* ACTION ITEM *
In the data that follows, count each line holding the string "Symmetry"; answer with the number only.

* SUPPLIED DATA *
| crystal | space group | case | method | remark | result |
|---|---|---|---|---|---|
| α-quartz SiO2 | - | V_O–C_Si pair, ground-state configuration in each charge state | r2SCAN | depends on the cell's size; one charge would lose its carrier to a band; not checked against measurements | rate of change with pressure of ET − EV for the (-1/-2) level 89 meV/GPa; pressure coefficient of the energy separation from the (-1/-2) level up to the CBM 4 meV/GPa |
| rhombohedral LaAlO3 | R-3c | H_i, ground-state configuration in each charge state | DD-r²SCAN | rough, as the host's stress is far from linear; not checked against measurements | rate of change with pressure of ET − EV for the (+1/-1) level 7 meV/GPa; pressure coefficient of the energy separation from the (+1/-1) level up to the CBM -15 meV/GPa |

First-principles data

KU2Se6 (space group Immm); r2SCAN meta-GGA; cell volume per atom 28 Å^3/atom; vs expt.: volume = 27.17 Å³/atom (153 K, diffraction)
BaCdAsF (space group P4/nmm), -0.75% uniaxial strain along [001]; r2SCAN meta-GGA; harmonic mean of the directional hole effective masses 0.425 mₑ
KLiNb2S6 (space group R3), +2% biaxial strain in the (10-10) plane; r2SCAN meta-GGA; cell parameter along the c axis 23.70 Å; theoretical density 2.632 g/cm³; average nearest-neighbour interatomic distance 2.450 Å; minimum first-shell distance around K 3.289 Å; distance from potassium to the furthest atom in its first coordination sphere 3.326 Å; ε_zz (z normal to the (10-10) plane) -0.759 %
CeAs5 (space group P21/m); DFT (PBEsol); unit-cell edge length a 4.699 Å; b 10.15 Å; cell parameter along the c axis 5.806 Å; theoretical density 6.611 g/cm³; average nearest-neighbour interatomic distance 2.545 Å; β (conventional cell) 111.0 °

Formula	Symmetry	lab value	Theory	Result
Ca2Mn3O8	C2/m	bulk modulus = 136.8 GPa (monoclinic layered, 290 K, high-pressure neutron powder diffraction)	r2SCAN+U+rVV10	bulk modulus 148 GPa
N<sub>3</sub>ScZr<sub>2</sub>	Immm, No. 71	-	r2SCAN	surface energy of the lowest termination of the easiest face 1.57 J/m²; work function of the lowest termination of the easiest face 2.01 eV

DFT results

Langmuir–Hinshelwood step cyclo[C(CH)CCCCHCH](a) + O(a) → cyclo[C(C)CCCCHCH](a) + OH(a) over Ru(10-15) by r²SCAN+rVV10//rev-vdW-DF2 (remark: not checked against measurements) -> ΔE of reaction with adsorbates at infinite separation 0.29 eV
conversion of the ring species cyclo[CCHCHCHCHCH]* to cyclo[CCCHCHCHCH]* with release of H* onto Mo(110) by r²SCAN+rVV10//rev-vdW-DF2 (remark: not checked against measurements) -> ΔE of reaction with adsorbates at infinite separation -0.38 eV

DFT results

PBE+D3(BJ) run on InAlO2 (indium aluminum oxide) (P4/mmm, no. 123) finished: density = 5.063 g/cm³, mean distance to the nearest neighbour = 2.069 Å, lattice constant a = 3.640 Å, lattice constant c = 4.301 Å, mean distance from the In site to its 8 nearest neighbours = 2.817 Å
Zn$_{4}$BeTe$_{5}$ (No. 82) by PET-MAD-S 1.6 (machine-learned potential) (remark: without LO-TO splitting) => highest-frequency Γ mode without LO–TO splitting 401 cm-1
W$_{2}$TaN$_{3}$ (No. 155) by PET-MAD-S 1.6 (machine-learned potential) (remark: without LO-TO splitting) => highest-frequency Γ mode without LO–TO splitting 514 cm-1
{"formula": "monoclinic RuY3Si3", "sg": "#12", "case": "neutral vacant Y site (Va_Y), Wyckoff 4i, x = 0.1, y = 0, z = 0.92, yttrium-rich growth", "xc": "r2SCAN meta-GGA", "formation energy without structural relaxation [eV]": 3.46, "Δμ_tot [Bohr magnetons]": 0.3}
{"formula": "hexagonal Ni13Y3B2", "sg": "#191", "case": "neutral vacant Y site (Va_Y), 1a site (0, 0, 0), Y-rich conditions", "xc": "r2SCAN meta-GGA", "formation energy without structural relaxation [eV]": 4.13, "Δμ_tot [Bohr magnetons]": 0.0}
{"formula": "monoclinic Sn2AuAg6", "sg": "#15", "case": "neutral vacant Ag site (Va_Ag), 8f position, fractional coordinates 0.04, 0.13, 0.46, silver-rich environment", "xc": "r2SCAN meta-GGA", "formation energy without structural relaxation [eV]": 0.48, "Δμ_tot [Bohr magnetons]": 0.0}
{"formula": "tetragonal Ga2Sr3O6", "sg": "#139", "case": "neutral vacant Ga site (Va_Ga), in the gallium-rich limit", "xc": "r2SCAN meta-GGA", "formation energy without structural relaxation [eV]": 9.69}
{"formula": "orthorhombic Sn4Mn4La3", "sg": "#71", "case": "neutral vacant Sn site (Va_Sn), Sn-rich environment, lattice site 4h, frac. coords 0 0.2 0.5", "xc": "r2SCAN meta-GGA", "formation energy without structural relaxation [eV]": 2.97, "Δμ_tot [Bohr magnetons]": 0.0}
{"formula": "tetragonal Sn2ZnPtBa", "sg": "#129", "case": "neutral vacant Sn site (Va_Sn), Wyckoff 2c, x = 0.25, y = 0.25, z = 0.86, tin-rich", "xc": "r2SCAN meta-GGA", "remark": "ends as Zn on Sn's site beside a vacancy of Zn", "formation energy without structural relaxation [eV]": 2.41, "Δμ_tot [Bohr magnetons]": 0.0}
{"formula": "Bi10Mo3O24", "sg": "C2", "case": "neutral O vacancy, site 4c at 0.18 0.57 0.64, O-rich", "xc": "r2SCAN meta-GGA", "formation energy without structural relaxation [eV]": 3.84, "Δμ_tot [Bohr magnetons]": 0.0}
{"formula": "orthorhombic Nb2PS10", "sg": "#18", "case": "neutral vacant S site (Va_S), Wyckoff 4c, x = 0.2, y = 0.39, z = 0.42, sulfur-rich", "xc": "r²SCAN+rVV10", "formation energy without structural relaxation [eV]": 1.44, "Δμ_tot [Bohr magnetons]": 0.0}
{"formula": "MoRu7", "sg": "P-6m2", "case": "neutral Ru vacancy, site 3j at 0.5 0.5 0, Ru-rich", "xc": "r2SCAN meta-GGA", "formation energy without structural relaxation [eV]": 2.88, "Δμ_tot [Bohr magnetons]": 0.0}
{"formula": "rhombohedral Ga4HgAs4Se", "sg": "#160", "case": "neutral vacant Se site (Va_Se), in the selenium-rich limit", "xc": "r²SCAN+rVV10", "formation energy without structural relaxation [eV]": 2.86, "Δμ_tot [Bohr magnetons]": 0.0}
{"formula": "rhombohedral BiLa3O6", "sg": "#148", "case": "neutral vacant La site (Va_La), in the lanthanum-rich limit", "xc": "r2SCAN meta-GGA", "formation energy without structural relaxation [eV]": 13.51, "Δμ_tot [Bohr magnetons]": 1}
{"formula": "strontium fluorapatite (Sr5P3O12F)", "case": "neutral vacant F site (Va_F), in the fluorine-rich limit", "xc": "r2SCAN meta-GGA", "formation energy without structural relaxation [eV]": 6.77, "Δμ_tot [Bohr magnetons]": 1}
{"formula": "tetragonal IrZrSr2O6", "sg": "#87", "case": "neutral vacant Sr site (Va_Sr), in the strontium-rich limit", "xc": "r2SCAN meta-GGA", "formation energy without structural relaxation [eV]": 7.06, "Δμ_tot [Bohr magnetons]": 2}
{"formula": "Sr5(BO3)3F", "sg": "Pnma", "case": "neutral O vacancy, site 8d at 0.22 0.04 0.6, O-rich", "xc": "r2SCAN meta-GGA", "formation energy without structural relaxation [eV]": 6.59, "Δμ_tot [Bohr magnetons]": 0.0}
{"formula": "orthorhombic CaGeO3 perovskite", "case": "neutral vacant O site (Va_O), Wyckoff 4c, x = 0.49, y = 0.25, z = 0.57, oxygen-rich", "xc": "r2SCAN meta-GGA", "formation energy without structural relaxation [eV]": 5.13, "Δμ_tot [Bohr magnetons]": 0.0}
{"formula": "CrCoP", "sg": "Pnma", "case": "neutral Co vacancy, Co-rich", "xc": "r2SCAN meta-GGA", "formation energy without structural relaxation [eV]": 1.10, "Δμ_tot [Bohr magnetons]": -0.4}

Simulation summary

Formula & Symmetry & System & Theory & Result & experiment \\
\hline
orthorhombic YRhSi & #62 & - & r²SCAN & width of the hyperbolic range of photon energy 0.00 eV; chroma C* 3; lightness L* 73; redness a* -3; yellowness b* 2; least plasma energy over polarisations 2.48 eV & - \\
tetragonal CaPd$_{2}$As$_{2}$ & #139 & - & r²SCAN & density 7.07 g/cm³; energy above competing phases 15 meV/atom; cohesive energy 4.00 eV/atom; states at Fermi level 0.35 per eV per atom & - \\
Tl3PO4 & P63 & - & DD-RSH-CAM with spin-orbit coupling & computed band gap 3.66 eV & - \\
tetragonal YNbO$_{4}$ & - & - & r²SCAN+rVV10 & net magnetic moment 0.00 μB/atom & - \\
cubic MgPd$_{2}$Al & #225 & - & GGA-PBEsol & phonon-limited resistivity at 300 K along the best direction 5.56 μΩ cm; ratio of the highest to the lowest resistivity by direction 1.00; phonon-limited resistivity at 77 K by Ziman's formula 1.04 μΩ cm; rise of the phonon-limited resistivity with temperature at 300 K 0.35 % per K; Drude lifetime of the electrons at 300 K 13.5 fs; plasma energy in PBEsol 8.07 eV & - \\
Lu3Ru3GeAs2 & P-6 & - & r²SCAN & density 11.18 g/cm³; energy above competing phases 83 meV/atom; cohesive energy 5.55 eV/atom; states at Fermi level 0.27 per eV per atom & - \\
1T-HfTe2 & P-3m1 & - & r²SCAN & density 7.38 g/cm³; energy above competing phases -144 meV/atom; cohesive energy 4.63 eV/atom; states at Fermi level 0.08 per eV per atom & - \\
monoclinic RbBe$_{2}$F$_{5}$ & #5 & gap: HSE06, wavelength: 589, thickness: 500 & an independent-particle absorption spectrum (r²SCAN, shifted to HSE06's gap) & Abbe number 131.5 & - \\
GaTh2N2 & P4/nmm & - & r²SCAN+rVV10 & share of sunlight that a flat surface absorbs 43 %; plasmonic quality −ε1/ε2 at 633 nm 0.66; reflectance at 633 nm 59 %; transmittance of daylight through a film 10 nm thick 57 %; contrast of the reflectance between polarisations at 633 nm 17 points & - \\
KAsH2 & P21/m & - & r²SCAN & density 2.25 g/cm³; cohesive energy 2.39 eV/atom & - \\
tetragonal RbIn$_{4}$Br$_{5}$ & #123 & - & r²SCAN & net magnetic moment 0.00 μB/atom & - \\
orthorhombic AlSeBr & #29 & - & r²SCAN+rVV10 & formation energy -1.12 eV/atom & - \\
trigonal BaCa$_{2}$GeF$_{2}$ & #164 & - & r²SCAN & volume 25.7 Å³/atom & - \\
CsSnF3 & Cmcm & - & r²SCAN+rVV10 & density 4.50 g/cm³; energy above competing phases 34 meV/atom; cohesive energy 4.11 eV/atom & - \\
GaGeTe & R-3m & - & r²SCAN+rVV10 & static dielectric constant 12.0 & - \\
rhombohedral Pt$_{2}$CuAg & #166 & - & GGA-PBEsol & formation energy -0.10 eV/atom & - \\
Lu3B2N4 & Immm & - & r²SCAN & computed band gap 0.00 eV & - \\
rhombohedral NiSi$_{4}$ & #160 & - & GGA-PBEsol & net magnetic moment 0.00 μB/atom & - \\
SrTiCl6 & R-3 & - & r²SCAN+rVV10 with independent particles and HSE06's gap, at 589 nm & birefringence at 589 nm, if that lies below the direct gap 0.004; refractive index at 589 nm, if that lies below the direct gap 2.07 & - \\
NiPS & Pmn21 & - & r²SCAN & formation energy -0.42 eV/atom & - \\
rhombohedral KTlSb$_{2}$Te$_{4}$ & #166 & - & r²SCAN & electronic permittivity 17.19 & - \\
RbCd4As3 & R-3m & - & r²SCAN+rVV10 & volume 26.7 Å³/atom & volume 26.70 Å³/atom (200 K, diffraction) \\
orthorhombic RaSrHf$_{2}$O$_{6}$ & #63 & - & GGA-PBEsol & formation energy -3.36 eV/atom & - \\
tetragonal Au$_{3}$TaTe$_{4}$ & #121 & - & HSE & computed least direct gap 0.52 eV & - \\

* ANSWER FOR THE TASK *
2